A winter nearly forty years ago, Jane Brox had her most profound encounter with silence, while house sitting on the remote eastern shore of Nantucket. It was during that winter, as she writes in her new book, she began her “first serious attempt at a writing life, and I think those days allowed me to glean an understanding of what is possible in silence.” “…it gave me the freedom to begin, and once I had begun, to work intently.”
Since then, she has published five books including the latest Silence: A Social History Of One Of The Least Understood Elements Of Our Lives. She acknowledges her gratefulness to the MacDowell Colony in Peterborough “for providing me with the quietest of places to work” during her entire writing life.

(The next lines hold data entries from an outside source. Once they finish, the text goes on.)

Predictions of a model fitted to DFT for materials that may not exist (not simulated directly)

Within ML-r2SCAN meta-GGA, Ag3Te3Rh5Se10 (P-4) is found to have a direction-averaged coefficient of linear thermal expansion (CLTE) at room temperature of 8 ppm/°C.

HfAl8C7 (R-3m) was studied in ML-r2SCAN meta-GGA, where its direction-averaged coefficient of linear thermal expansion (CLTE) at room temperature equals 6 ppm/°C.

Within ML-r2SCAN meta-GGA, CrSc3O6 (R-3) is found to have a direction-averaged coefficient of linear thermal expansion (CLTE) at room temperature of 6 ppm/°C.

Within ML-r2SCAN meta-GGA, Mn3B4 (Immm) is found to have a direction-averaged coefficient of linear thermal expansion (CLTE) at room temperature of 7 ppm/°C.

CaN2 (I4/mmm) was studied in ML-r2SCAN meta-GGA, where its direction-averaged coefficient of linear thermal expansion (CLTE) at room temperature equals 19 ppm/°C.

Within ML-r2SCAN meta-GGA, Sr5La2Al3Sn3 (Pma2) is found to have a direction-averaged coefficient of linear thermal expansion (CLTE) at room temperature of 14 ppm/°C.

Au6Zn2Si (P-1) was studied in ML-r²SCAN, quasi-harmonic to first order, where its mean linear thermal expansion coefficient at room temperature from r2SCAN equals 19 ppm/°C.

Within ML-r²SCAN+U, MnTiO3 (R-3) is found to have a direction-averaged coefficient of linear thermal expansion (CLTE) at room temperature of 8 ppm/°C.

Co6MnN3 (P63) was studied in ML-r2SCAN meta-GGA, where its direction-averaged coefficient of linear thermal expansion (CLTE) at room temperature equals 11 ppm/°C.

MnRh16Pt7 (Cm) was studied in ML-r²SCAN, quasi-harmonic to first order, where its mean linear thermal expansion coefficient at room temperature from r2SCAN equals 8 ppm/°C.

Within ML-r2SCAN meta-GGA, SiCuTe2O7 (Ama2) is found to have a direction-averaged coefficient of linear thermal expansion (CLTE) at room temperature of 8 ppm/°C.

Within ML-r²SCAN, quasi-harmonic to first order, Sc3Ti4Zn4Os (R3m) is found to have a mean linear thermal expansion coefficient at room temperature from r2SCAN of 10 ppm/°C.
compound; space group; case; method; ionisation energy [eV]
Bi1 Ir1 Rb4 S8 Sb2(110) surface; P-1; -; ML-r2SCAN; 3.7
SrAlSiH; P3m1; (0001) surface; ML-r2SCAN+rVV10; 2.7
Be2 Ge1 N4 Si1(102) surface; I-42m; -; ML-r2SCAN; 5.8
Ba1 Mn4 O10 S5 V4(001) surface; I4/m; -; ML-r2SCAN+U; 5.4
K1 N3 O11 U1(20-1) surface; C2/c; -; ML-r2SCAN; 8.1
Al1 Be1 F5(130) surface; C2/c; -; ML-r2SCAN; 9.8
Zn2Sc2O5; R3m; (11-20) surface; ML-r2SCAN+rVV10; 5.4
Zn4MnSe5; R3m; (11-20) surface; ML-r2SCAN; 5.9
SrCoAsO6; P312; (0001) surface; ML-r2SCAN; 3.7
Hf1 O8 Th3(41-1) surface; P21/c; -; ML-r2SCAN; 6.2
Cr2 Mn1 Se4(001) surface; C2/m; -; ML-r2SCAN; 5.5
BaSr2Ge3O9; P21/m; (10-2) surface; ML-r2SCAN+rVV10; 5.7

At the ML-r2SCAN level, LuGa3 (P63/mmc) shows an imaginary part of the dielectric constant due to interband transitions at 3 eV of 16.9.
At the ML-r2SCAN level, TaVWMo3 (Pm, #6) shows an imaginary part of the dielectric constant due to interband transitions at 3 eV of 22.3.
Properties predicted by machine learning for possibly hypothetical materials.

Calculations on BaSrMgTi2Al3Si2 [P2/m] with ML-r2SCAN yield a modulus of rigidity of 39.9 GPa.
Calculations on CuFe6Hf2IrZn8 [No. 8] with ML-r2SCAN yield a modulus of rigidity of 56 GPa.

Neural-network predictions for known or invented materials

| Formula | Symmetry | Theory | Electron band mass [m_e] |
|---|---|---|---|
| Rb<sub>4</sub>YSi<sub>2</sub>Br<sub>15</sub> | P6<sub>3</sub> | ML-r2SCAN+rVV10 | 1.2 |
| K<sub>2</sub>Ca<sub>3</sub>Cl<sub>8</sub> | C2/m | ML-DFT-r2SCAN | 0.5 |
| Ba<sub>3</sub>CePt<sub>2</sub>O<sub>9</sub> | P4<sub>3</sub>22 | ML-r2SCAN+U | 33 |
| ZnCo<sub>2</sub>MnO<sub>4</sub> | Fddd | ML-r2SCAN+U | 0.4 |
| InGaF<sub>4</sub> | C2/c | ML-DFT-r2SCAN | 0.6 |
| K2SiTe3O12 | R-3m | ML-DFT-r2SCAN | 0.4 |
| Ag<sub>3</sub>BeF<sub>5</sub> | I4/mcm | ML-DFT-r2SCAN | 0.5 |
| Zr<sub>15</sub>TiO<sub>32</sub> | P1 | ML-DFT-r2SCAN | 16 |
| ZnAl<sub>2</sub>SnO<sub>6</sub> | C2/m | ML-r2SCAN, without spin-orbit coupling, over all directions | 0.4 |
| Cs<sub>7</sub>RaAl<sub>7</sub>H<sub>16</sub> | Pm | ML-DFT-r2SCAN | 1.0 |
| Cs<sub>2</sub>ScF<sub>5</sub> | P4/mmm | ML-DFT-r2SCAN | 3 |
| SrLuScBi<sub>2</sub>O<sub>7</sub> | P-1 | ML-DFT-r2SCAN | 0.8 |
CsKRbBi (P-3m1) by ML-r2SCAN+rVV10 → energy separation to the next conduction band 1.90 eV
La2BiNiO7 (Imma) by ML-DFT-r2SCAN → energy separation to the next conduction band 0.76 eV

Predictions of a model fitted to DFT (not first-principles results):

C26H24CuI2N4O8 (P-1); ML-r2SCAN+rVV10; E_f -0.22 eV atom⁻¹
Li2ScBr5 (R-3); ML-r2SCAN+rVV10; E_f -1.85 eV atom⁻¹
Pr2OsC2 (Pnma); ML-r²SCAN; E_f -0.33 eV atom⁻¹
Mn4ZnCuPd8Pt8 (Cm); ML-r²SCAN; E_f -0.39 eV atom⁻¹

Jane Brox will be at The Toadstool Bookshop in Peterborough to sign and discuss the new book on Saturday, Feb. 16 at 11 a.m. “Silence” is a compelling history of silence as a powerful shaper of the human mind–in prisons, in places of contemplation, and in our own lives. Through her evocative intertwined histories of the penitentiary and the monastery, she illuminates the many ways in which silence is far more complex than any absolute; how it has influenced ideas of the self, soul, and society. Brox traces its place as a transformative power in the monastic world from Medieval Europe to the very public life of twentieth-century monk Thomas Merton, whose love for silence deepened even as he faced his obligation to speak out against war. This fascinating history of ideas also explores the influence the monastic cell had on one of society’s darkest experiments in silence: Eastern State Penitentiary. Conceived of by one of the Founding Fathers and built on the outskirts of Philadelphia, the penitentiary’s early promulgators imagined redemption in imposed isolation, but they badly misapprehended silence’s dangers.
Jane Brox is also the author of three books related to her family farm in Dracut, MA as well as Brilliant: The Evolution Of Artificial Light, one of Time Magazine’s top ten nonfiction books of the year in 2010. She now lives in Maine.